FTSE analysis: Energy stocks find support on oil bounce

 

Despite the weakness for the FTSE, there was positive news for energy stocks as crude oil prices staged a sharp 2% rally, following Monday’s slide driven by news Saudi Arabia had slashed its official selling price to Asian importers to a 27-month low. BP was up 1.4% by mid-morning London session, at the top of the FTSE’s leader board.

 

The FTSE’s downside was also limited due to a weaker pound, hurt by news of a softer like-for-like retail sales in December. The BRC Retail Sales Monitor eased to 1.9 y/y in December from 2.6% the month before, easily missing expectations for a print of 2.3%. The FTSE tends to rise when the pound falls, everything else being equal.

 

FTSE analysis: Technical levels to watch

Source: TradingVIew.com

The FTSE's broken bearish trend line indicates an upward trajectory for the UK benchmark index, despite a slow start to the new year. Currently, the UK benchmark index is testing crucial support around 7680ish to 7700, an area that served as a formidable barrier throughout last year until it momentarily broken in December when the index hit its best level since May.

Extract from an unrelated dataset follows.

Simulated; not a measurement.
{"formula": "Li4TiO4", "space_group": "Cmcm", "property": "shifts of the vibrations at Γ with pressure", "method": {"name": "harmonic modes at Γ, from force constants by perturbation theory in r²SCAN, in cells with 2% less and more volume, with the shape and atoms relaxed", "program": "The DFT code, with our own scripts for the modes and their slopes", "known_error": "In our tests on 14 insulators without moments, half of 62 measured slopes, all under 10 cm⁻¹ per GPa, were met within 0.4, and nine in ten within 1.1."}, "notes": ["A Grüneisen parameter is −d ln ν/d ln V, and a slope is that times the frequency over the bulk modulus, both at zero pressure and 0 K.", "In our tests, two codes' Grüneisen parameters differed by up to 0.15 for lines above 170 cm⁻¹, and mostly by up to 0.4 for those from 90 to 150, and none under 90 was compared. For a line near 90 cm⁻¹ that pressure softens fast, they were −5.9 and −4.4.", "Polar modes are taken at their transverse frequencies.", "The remaining notes are on the crystal's structure and ground state.", "In a wide-gap oxide of Ti, V, Nb, Ta, Mo or W, the gap in r²SCAN is typically 0 to 15% below the measured edge of absorption, by our tests."], "caution": "The crystal's structure or ground state is in some doubt; see the notes after the results.", "structure": {"cell": {"a": 7.884, "b": 7.357, "c": 6.12}, "sites": [["Li", "8e", 0.1593, 0, 0], ["Li", "8g", 0.1456, 0.2682, 0.25], ["Ti", "4c", 0, 0.6589, 0.25], ["O", "8f", 0, 0.2031, 0.5016], ["O", "8g", 0.1982, 0.5308, 0.25]], "relaxed_in": "r²SCAN", "starting_structure": "a calculated one from the Materials Project"}, "values": {"highest_mode_slope_cm-1_per_GPa": 4.8, "highest_mode_gruneisen_parameter": 0.53, "least_gruneisen_parameter_of_modes_from_50_cm-1": 0.06, "modes": [{"frequency_cm-1": 111, "symmetry": "B1g", "allowed_in": "Raman", "gruneisen_parameter": 0.4, "slope_cm-1_per_GPa": 0.5, "kinetic_energy_and_motion": "O 79%, Li 20%; turns TiO₄ groups"}, {"frequency_cm-1": 153, "symmetry": "B3g", "allowed_in": "Raman", "gruneisen_parameter": 0.2, "slope_cm-1_per_GPa": 0.3, "kinetic_energy_and_motion": "Ti 48%, O 42%; shifts TiO₄ groups"}, {"frequency_cm-1": 198, "symmetry": "Ag", "allowed_in": "Raman", "gruneisen_parameter": 0.37, "slope_cm-1_per_GPa": 0.9, "kinetic_energy_and_motion": "Ti 62%, O 36%; shifts TiO₄ groups"}, {"frequency_cm-1": 208, "symmetry": "B2g", "allowed_in": "Raman", "gruneisen_parameter": 0.27, "slope_cm-1_per_GPa": 0.7, "kinetic_energy_and_motion": "O 78%, Li 22%; turns TiO₄ groups"}, {"frequency_cm-1": 210, "symmetry": "B1g", "allowed_in": "Raman", "gruneisen_parameter": 0.68, "slope_cm-1_per_GPa": 1.7, "kinetic_energy_and_motion": "Ti 59%, O 34%; shifts TiO₄ groups"}, {"frequency_cm-1": 247, "symmetry": "B3u", "allowed_in": "infrared", "gruneisen_parameter": 3.11, "slope_cm-1_per_GPa": 9.0, "kinetic_energy_and_motion": "O 57%, Li 41%"}, {"frequency_cm-1": 254, "symmetry": "B1u", "allowed_in": "infrared", "gruneisen_parameter": 0.17, "slope_cm-1_per_GPa": 0.5, "kinetic_energy_and_motion": "O 80%, Li 18%; turns TiO₄ groups"}, {"frequency_cm-1": 261, "symmetry": "B1g", "allowed_in": "Raman", "gruneisen_parameter": 3.05, "slope_cm-1_per_GPa": 9.3, "kinetic_energy_and_motion": "Li 80%, O 20%"}, {"frequency_cm-1": 283, "symmetry": "Au", "allowed_in": "neither Raman nor infrared", "gruneisen_parameter": 0.39, "slope_cm-1_per_GPa": 1.3, "kinetic_energy_and_motion": "O 71%, Li 29%"}, {"frequency_cm-1": 293, "symmetry": "Ag", "allowed_in": "Raman", "gruneisen_parameter": 0.33, "slope_cm-1_per_GPa": 1.1, "kinetic_energy_and_motion": "O 83%, Li 16%; bends TiO₄ groups"}, {"frequency_cm-1": 295, "symmetry": "B2g", "allowed_in": "Raman", "gruneisen_parameter": 2.47, "slope_cm-1_per_GPa": 8.5, "kinetic_energy_and_motion": "Li 93%"}, {"frequency_cm-1": 298, "symmetry": "B1u", "allowed_in": "infrared", "gruneisen_parameter": 0.06, "slope_cm-1_per_GPa": 0.2, "kinetic_energy_and_motion": "O 54%, Ti 29%, Li 17%; bends TiO₄ groups"}, {"frequency_cm-1": 303, "symmetry": "B3g", "allowed_in": "Raman", "gruneisen_parameter": 1.29, "slope_cm-1_per_GPa": 4.6, "kinetic_energy_and_motion": "O 69%, Li 18%; turns TiO₄ groups"}, {"frequency_cm-1": 323, "symmetry": "Au", "allowed_in": "neither Raman nor infrared", "gruneisen_parameter": 2.0, "slope_cm-1_per_GPa": 7.5, "kinetic_energy_and_motion": "Li 84%, O 16%"}, {"frequency_cm-1": 336, "symmetry": "B2u", "allowed_in": "infrared", "gruneisen_parameter": 0.38, "slope_cm-1_per_GPa": 1.5, "kinetic_energy_and_motion": "O 60%, Ti 31%; bends TiO₄ groups"}, {"frequency_cm-1": 344, "symmetry": "B2u", "allowed_in": "infrared", "gruneisen_parameter": 2.29, "slope_cm-1_per_GPa": 9.2, "kinetic_energy_and_motion": "O 58%, Li 36%; bends TiO₄ groups"}, {"frequency_cm-1": 356, "symmetry": "B3u", "allowed_in": "infrared", "gruneisen_parameter": 1.36, "slope_cm-1_per_GPa": 5.6, "kinetic_energy_and_motion": "Li 51%, O 49%"}, {"frequency_cm-1": 358, "symmetry": "B2g", "allowed_in": "Raman", "gruneisen_parameter": 1.0, "slope_cm-1_per_GPa": 4.2, "kinetic_energy_and_motion": "O 83%, Li 17%; bends TiO₄ groups"}, {"frequency_cm-1": 374, "symmetry": "B1g", "allowed_in": "Raman", "gruneisen_parameter": 2.74, "slope_cm-1_per_GPa": 11.9, "kinetic_energy_and_motion": "Li 72%, O 27%"}, {"frequency_cm-1": 380, "symmetry": "Ag", "allowed_in": "Raman", "gruneisen_parameter": 2.44, "slope_cm-1_per_GPa": 10.8, "kinetic_energy_and_motion": "Li 54%, O 45%"}, {"frequency_cm-1": 383, "symmetry": "B3g", "allowed_in": "Raman", "gruneisen_parameter": 1.03, "slope_cm-1_per_GPa": 4.6, "kinetic_energy_and_motion": "O 65%, Li 30%"}, {"frequency_cm-1": 390, "symmetry": "B3u", "allowed_in": "infrared", "gruneisen_parameter": 0.76, "slope_cm-1_per_GPa": 3.5, "kinetic_energy_and_motion": "Li 43%, O 30%, Ti 27%"}, {"frequency_cm-1": 391, "symmetry": "Au", "allowed_in": "neither Raman nor infrared", "gruneisen_parameter": 1.3, "slope_cm-1_per_GPa": 6.0, "kinetic_energy_and_motion": "O 65%, Li 35%; turns TiO₄ groups"}, {"frequency_cm-1": 397, "symmetry": "B1u", "allowed_in": "infrared", "gruneisen_parameter": 1.93, "slope_cm-1_per_GPa": 8.9, "kinetic_energy_and_motion": "Li 77%, O 23%"}, {"frequency_cm-1": 416, "symmetry": "B3u", "allowed_in": "infrared", "gruneisen_parameter": 2.2, "slope_cm-1_per_GPa": 10.6, "kinetic_energy_and_motion": "Li 54%, O 44%"}, {"frequency_cm-1": 422, "symmetry": "B2u", "allowed_in": "infrared", "gruneisen_parameter": 1.58, "slope_cm-1_per_GPa": 7.8, "kinetic_energy_and_motion": "Li 51%, O 49%"}, {"frequency_cm-1": 431, "symmetry": "B1g", "allowed_in": "Raman", "gruneisen_parameter": 1.9, "slope_cm-1_per_GPa": 9.6, "kinetic_energy_and_motion": "Li 65%, O 34%"}, {"frequency_cm-1": 441, "symmetry": "Ag", "allowed_in": "Raman", "gruneisen_parameter": 1.72, "slope_cm-1_per_GPa": 8.9, "kinetic_energy_and_motion": "O 56%, Li 43%"}, {"frequency_cm-1": 460, "symmetry": "B2u", "allowed_in": "infrared", "gruneisen_parameter": 1.18, "slope_cm-1_per_GPa": 6.3, "kinetic_energy_and_motion": "Li 92%"}, {"frequency_cm-1": 462, "symmetry": "B3u", "allowed_in": "infrared", "gruneisen_parameter": 2.0, "slope_cm-1_per_GPa": 10.8, "kinetic_energy_and_motion": "Li 86%"}, {"frequency_cm-1": 465, "symmetry": "B1u", "allowed_in": "infrared", "gruneisen_parameter": 1.73, "slope_cm-1_per_GPa": 9.4, "kinetic_energy_and_motion": "Li 83%, O 16%"}, {"frequency_cm-1": 477, "symmetry": "B3g", "allowed_in": "Raman", "gruneisen_parameter": 1.13, "slope_cm-1_per_GPa": 6.3, "kinetic_energy_and_motion": "Li 66%, O 34%"}, {"frequency_cm-1": 478, "symmetry": "B2g", "allowed_in": "Raman", "gruneisen_parameter": 1.56, "slope_cm-1_per_GPa": 8.7, "kinetic_energy_and_motion": "Li 78%, O 22%"}, {"frequency_cm-1": 479, "symmetry": "Au", "allowed_in": "neither Raman nor infrared", "gruneisen_parameter": 2.04, "slope_cm-1_per_GPa": 11.4, "kinetic_energy_and_motion": "Li 52%, O 48%"}, {"frequency_cm-1": 503, "symmetry": "Ag", "allowed_in": "Raman", "gruneisen_parameter": 0.96, "slope_cm-1_per_GPa": 5.7, "kinetic_energy_and_motion": "Li 84%"}, {"frequency_cm-1": 506, "symmetry": "B1g", "allowed_in": "Raman", "gruneisen_parameter": 0.71, "slope_cm-1_per_GPa": 4.2, "kinetic_energy_and_motion": "Li 62%, O 34%"}, {"frequency_cm-1": 522, "symmetry": "B3g", "allowed_in": "Raman", "gruneisen_parameter": 2.02, "slope_cm-1_per_GPa": 12.3, "kinetic_energy_and_motion": "Li 71%, O 29%"}, {"frequency_cm-1": 532, "symmetry": "B1u", "allowed_in": "infrared", "gruneisen_parameter": 1.91, "slope_cm-1_per_GPa": 11.8, "kinetic_energy_and_motion": "Li 82%, O 18%"}, {"frequency_cm-1": 532, "symmetry": "B2g", "allowed_in": "Raman", "gruneisen_parameter": 1.79, "slope_cm-1_per_GPa": 11.1, "kinetic_energy_and_motion": "Li 90%"}, {"frequency_cm-1": 553, "symmetry": "Ag", "allowed_in": "Raman", "gruneisen_parameter": 1.37, "slope_cm-1_per_GPa": 8.8, "kinetic_energy_and_motion": "Li 96%"}, {"frequency_cm-1": 556, "symmetry": "B1g", "allowed_in": "Raman", "gruneisen_parameter": 1.53, "slope_cm-1_per_GPa": 9.9, "kinetic_energy_and_motion": "Li 89%"}, {"frequency_cm-1": 559, "symmetry": "B2u", "allowed_in": "infrared", "gruneisen_parameter": 1.35, "slope_cm-1_per_GPa": 8.8, "kinetic_energy_and_motion": "Li 85%"}, {"frequency_cm-1": 569, "symmetry": "B2u", "allowed_in": "infrared", "gruneisen_parameter": 0.93, "slope_cm-1_per_GPa": 6.1, "kinetic_energy_and_motion": "Li 88%"}, {"frequency_cm-1": 663, "symmetry": "B1u", "allowed_in": "infrared", "gruneisen_parameter": 0.66, "slope_cm-1_per_GPa": 5.1, "kinetic_energy_and_motion": "O 63%, Ti 34%; stretches Ti–O antisymmetrically"}, {"frequency_cm-1": 676, "symmetry": "Ag", "allowed_in": "Raman", "gruneisen_parameter": 0.51, "slope_cm-1_per_GPa": 4.0, "kinetic_energy_and_motion": "O 69%, Ti 29%; stretches Ti–O antisymmetrically"}, {"frequency_cm-1": 691, "symmetry": "B1g", "allowed_in": "Raman", "gruneisen_parameter": 0.54, "slope_cm-1_per_GPa": 4.3, "kinetic_energy_and_motion": "O 61%, Ti 33%; stretches Ti–O antisymmetrically"}, {"frequency_cm-1": 721, "symmetry": "B3g", "allowed_in": "Raman", "gruneisen_parameter": 0.6, "slope_cm-1_per_GPa": 5.1, "kinetic_energy_and_motion": "O 61%, Ti 34%; stretches Ti–O antisymmetrically"}, {"frequency_cm-1": 726, "symmetry": "B2u", "allowed_in": "infrared", "gruneisen_parameter": 0.55, "slope_cm-1_per_GPa": 4.6, "kinetic_energy_and_motion": "O 69%, Ti 22%; stretches Ti–O antisymmetrically"}, {"frequency_cm-1": 729, "symmetry": "B3u", "allowed_in": "infrared", "gruneisen_parameter": 0.53, "slope_cm-1_per_GPa": 4.5, "kinetic_energy_and_motion": "O 62%, Ti 33%; stretches Ti–O antisymmetrically"}, {"frequency_cm-1": 765, "symmetry": "B2u", "allowed_in": "infrared", "gruneisen_parameter": 0.65, "slope_cm-1_per_GPa": 5.8, "kinetic_energy_and_motion": "O 88%; stretches Ti–O"}, {"frequency_cm-1": 766, "symmetry": "Ag", "allowed_in": "Raman", "gruneisen_parameter": 0.53, "slope_cm-1_per_GPa": 4.8, "kinetic_energy_and_motion": "O 95%; stretches Ti–O symmetrically"}], "bulk_modulus_GPa": 86, "percent_change_of_axes_for_1_percent_of_volume": {"a": 0.33, "b": 0.41, "c": 0.26}}, "ground_state": {"method": "r²SCAN", "program": "dft", "energy_above_hull_meV_per_atom": 0, "magnetic_order": "none"}, "notes_on_the_results": {"notes": ["A separate calculation of its harmonic spectrum, by frozen waves, found no imaginary mode at its own wavevectors.", "The remaining notes are on the crystal's structure and ground state.", "Learned potentials relaxed some other structures of this formula and put them higher, and DFT didn't calculate them, so one may still be lower."]}, "run_times": {"this_property": ["r²SCAN relaxation in a fixed cell, 6 runs (18 atoms, 200 k-points): from 8 s (1 step) to 14 s (4 steps) on 16 vCPUs (AMD EPYC), summing to 66 s.", "r²SCAN DFPT Γ-point phonons with their ground state, 3 runs (18 atoms, 54 k-points): 18 to 24 s each on 16 vCPUs (Intel Xeon), summing to 66 s.", "Together these used 35 vCPU-minutes."]}}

Monday’s hammer/engulfing candle that was formed around the 21-day exponential average suggests the bulls are still clinging on despite macro worries. But we will now need to see some upside follow-through and a break above Monday’s range at 7726 to trigger technical buying above that level.

In the event of a bullish breakout, the next targets on the upside include the December 2023 high just below 7770, followed by the February 2023 high of 8046. Conversely, a decisive drop below 7640 support could open the path towards the 200-day average at 7575.